Transport Action Network launches legal action arguing multi-billion pound road-building plans are not compatible with climate and air quality goals
The government's multi-billion pound road building programme is facing a legal challenge, after the Transport Action Network alleged the plans breach the UK's climate and air quality obligations.
In a move that looks to build on campaigners' recent success in having the government's approval of Heathrow's proposed third runway deemed illegal, the lawyers for the campaign group formally commenced legal proceedings against the Department for Transport yesterday.
Echoing the successful argument against the Heathrow approval, they argue that ministers did not adequately take the UK's net zero emissions target and its commitments under the Paris Agreement into account when approving the £27bn investment programme.
Earlier this year the High Court ruled the government had failed to properly consider its climate obligations when it approved Heathrow expansion plans, prompting the government to delay its National Infrastructure Strategy as officials reportedly sought to guard against future legal challenges along similar lines.
The government had hailed its road-building programme as the largest in UK history, with at least 50 new projects due to start within the next two years. Ministers have argued it can support the UK's net zero goals, given the plans to switch to a zero emission fleet in the coming decades.
In response to the legal challenge, a spokesperson for the Department for Transport defended its plans. "The second road investment strategy is consistent with our ambitions to improve air quality and decarbonise transport," they said. "We have received the letter and will respond formally in due course."
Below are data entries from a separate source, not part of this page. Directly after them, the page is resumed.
With MS0, we obtain for stannite-type Cu2HgSnTe4 a calculated gap between filled and empty levels of 0.000 eV.
Calculations on a sheet of W4MoS7Se3 [Cm] (1 layer) with HSE06+D3(BJ) (remark: doubtful) yield an ionization potential of 6.02 eV.
Calculations on the O_N defect in Al2 N1 P1 [Pmc21] (1 out of 16) with MACE-MPA-0 (machine-learned potential) yield a substitution energy of -1.92 eV.
With r2SCAN meta-GGA, we obtain for Ag1 I1 Te1 [C2/m] a volume of 33.0 Å³ per atom.
With GGA-PBEsol, we obtain for a (100)-oriented surface of Fe1 La1 Si3 [I4mm] (4.1 Å thick film) a net magnetic moment of 0.39 μB per atom.
Calculations on AuBi2As [R3m] with GGA-PBEsol yield an elastic constant C33 of 120.8 GPa, an elastic constant C44 of 33.21 GPa and a Poisson's ratio (Hill average) of 0.379.
Calculations on the Sc_V defect in wolframite-type InVO4 [P2/c] (1 out of 4) with HSE06 hybrid DFT yield a calculated widest gap near the Fermi level of 2.745 eV, a calculated gap between filled and empty levels of 2.745 eV, a net spin moment of the cell of 2 μB and a largest spin moment on one atom of 0.577 μB.
With PBEsol+DMFT, we obtain for the V_Sn⁰ defect in Co1 Pt6 Sn1 [P4/mmm] (supercell of 32 atoms) a largest lasting moment of a d shell in the paramagnet of 1.884 μB and a largest instantaneous moment of a d shell of 2.029 μB.
With GGA-PBEsol, we obtain for a neutral Ti vacancy in a sheet of GeTiTe3 (30-atom cell) a work function of 4.91 eV.
With HISS, we obtain for a sheet of In1 Sb1 Se3 a calculated widest gap near the Fermi level of 1.060 eV and a calculated gap between filled and empty levels of 1.060 eV.
With r2SCAN meta-GGA, we obtain for the (10-10) surface of Zr6SiSb2 [P-62m] (6.5 Å film) a density of states within about 0.2 eV of the Fermi level of 0.955 states/eV per atom.
With optPBE-vdW, we obtain for the Ti_Hf defect in Hf2 Zr7 [P-62m] (1 out of 6) a density of states within about 0.4 eV of the Fermi level of 1.204 states/eV per atom.
With GGA-PBEsol, we obtain for Hg3 Se4 Sn1 [I-42m] a formation energy of -0.17 eV per atom.
With GGA-PBEsol, we obtain for a (10-10)-oriented surface of Mg6 Sr2 Zn3 [P-62m] (22.1 Å thick film) (remark: doubtful) a density of states within about 0.2 eV of the Fermi level of 0.622 states/eV per atom.
With DFT-LDA, we obtain for CrB-type YSi [Cmcm] a density of states within about 0.2 eV of the Fermi level of 0.554 states/eV per atom and a mean Fermi velocity of 4.098 10⁵ m/s.
With r2SCAN meta-GGA, we obtain for the W_In defect (site 1 of 2) in bixbyite In2O3 [Ia-3] (1 out of 16) (remark: doubtful: the moment doesn't fit the electron count, so bands are partly filled on this k-mesh) a calculated widest gap near the Fermi level of 1.693 eV and a calculated gap between filled and empty levels of 0.000 eV. In the lab, undoped In2O3 (cubic, Ia-3) shows a band gap of 2.8 eV.
With TM, we obtain for the W_Sc defect in Au2 Rh1 Sc1 [P4/mmm] (1 out of 8) a density of states within about 0.4 eV of the Fermi level of 0.444 states/eV per atom.
With r2SCAN meta-GGA, we obtain for a (110) film of ZrPtZnIn (about 9 Å thick, with Al for the outermost In) an ionization potential of 4.38 eV.
Calculations on the Ir_Ru defect in Al5 Co1 Ni2 Ru2 [P4/mmm] (1 out of 8) with r2SCAN meta-GGA yield a lattice constant a of 2.950 Å, a lattice constant c of 14.20 Å, a mean distance from the doped site to its 14 nearest neighbours of 2.729 Å and a change in volume per atom of 0.028 %.
With PET-MAD-S 1.6+D3(BJ) (machine-learned potential), we obtain for a (010)-oriented surface of Co1 La1 N3 [C2/m] (8.0 Å thick film) a surface energy of 1.04 J/m².
With r2SCAN meta-GGA, we obtain for the Ta_Mo⁰ defect in a sheet of Mo1 Se4 Ta1 (supercell of 36 atoms) a work function of 5.59 eV.
Calculations on InSn3Se4 [P4/mmm] with DFT-LDA yield a calculated band gap of 0.00 eV.
Calculations on the Zn_In defect in Ba5 In1 Pt2 [Fmmm] (1 out of 4) with r2SCAN meta-GGA yield a substitution energy of 1.10 eV.
With r2SCAN meta-GGA, we obtain for the (100) surface of BeAg2SnSe4 [I-4] (5.9 Å film) an electron affinity of 5.30 eV.
Calculations on Al1 N4 Sc3 [P-43m] with r2SCAN+rVV10 yield a volume of 13.3 Å³ per atom.
Calculations on La2 P1 Te1 [R3m] with r2SCAN meta-GGA yield a lattice constant a of 4.317 Å and a lattice constant c of 23.12 Å.
With WC, we obtain for the In_Y defect in Bi1 O2 Y2 [I4/mmm] (1 out of 10) (remark: doubtful: it includes the strain energy of another functional's geometry) a substitution energy of 5.12 eV.
With r2SCAN meta-GGA, we obtain for Au1 Ca2 Ga1 [Amm2] a formation energy of -0.65 eV per atom.
With HSE06 hybrid DFT, we obtain for Ag1 Cu3 Ru2 [Amm2] a density of states within about 0.2 eV of the Fermi level of 0.675 states/eV per atom.
With HSE03, we obtain for La8Si7Ge [Cm] a calculated band gap of 0.00 eV.
Calculations on a neutral C vacancy (site 1 of 2) in a sheet of ZnB2C8N8 (19-atom cell) with HSE06 hybrid DFT yield a calculated widest gap near the Fermi level of 5.297 eV, a calculated gap between filled and empty levels of 5.297 eV and a net spin moment of the cell of 2 μB.
Calculations on a neutral Sc vacancy (next to 3 S) in Sc8PTe3S3 [R-3m] (30-atom cell) with GGA-PBEsol yield a density of states within about 0.4 eV of the Fermi level of 0.527 states/eV per atom.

However, the legal challenge comes as the government faces growing calls to re-divert some of the road budget to support the digital infrastructure that can enable a continuation of some home working practices post-Brexit.
Committee on Climate Change chief executive Chris Stark made precisely this point at a virtual conference this week, echoing similar proposals from the AA.
Separately, Stark told the BBC that "the government mustn't be investing in anything likely to increase carbon emissions". "I expect that video conferencing will become the new normal, and we won't return to travelling the way we did," he added. "I would spend the roads budget on fibre. You would get a huge return to the economy with people having better connections. You would save people's time and increase their productivity."
His comments were echoed by Greenpeace climate campaigner Mel Evans, who argued that "when the President of the Automobile Association is calling for investment in broadband to reduce the use of 'inefficient, expensive and not good for the environment' motorways, and the Transport Secretary is celebrating the lack of cars on the roads, the government's massive road building programme is clearly out of step with the times as well as the Paris Agreement".
Chris Todd, director at TAN, said the government's continued commitment to road-building was undermining its climate strategy.
"This massive roads programme has become like a juggernaut that's out of control, that no one can stop," he said. "We now have no choice but to go to court to prevent an unfolding disaster."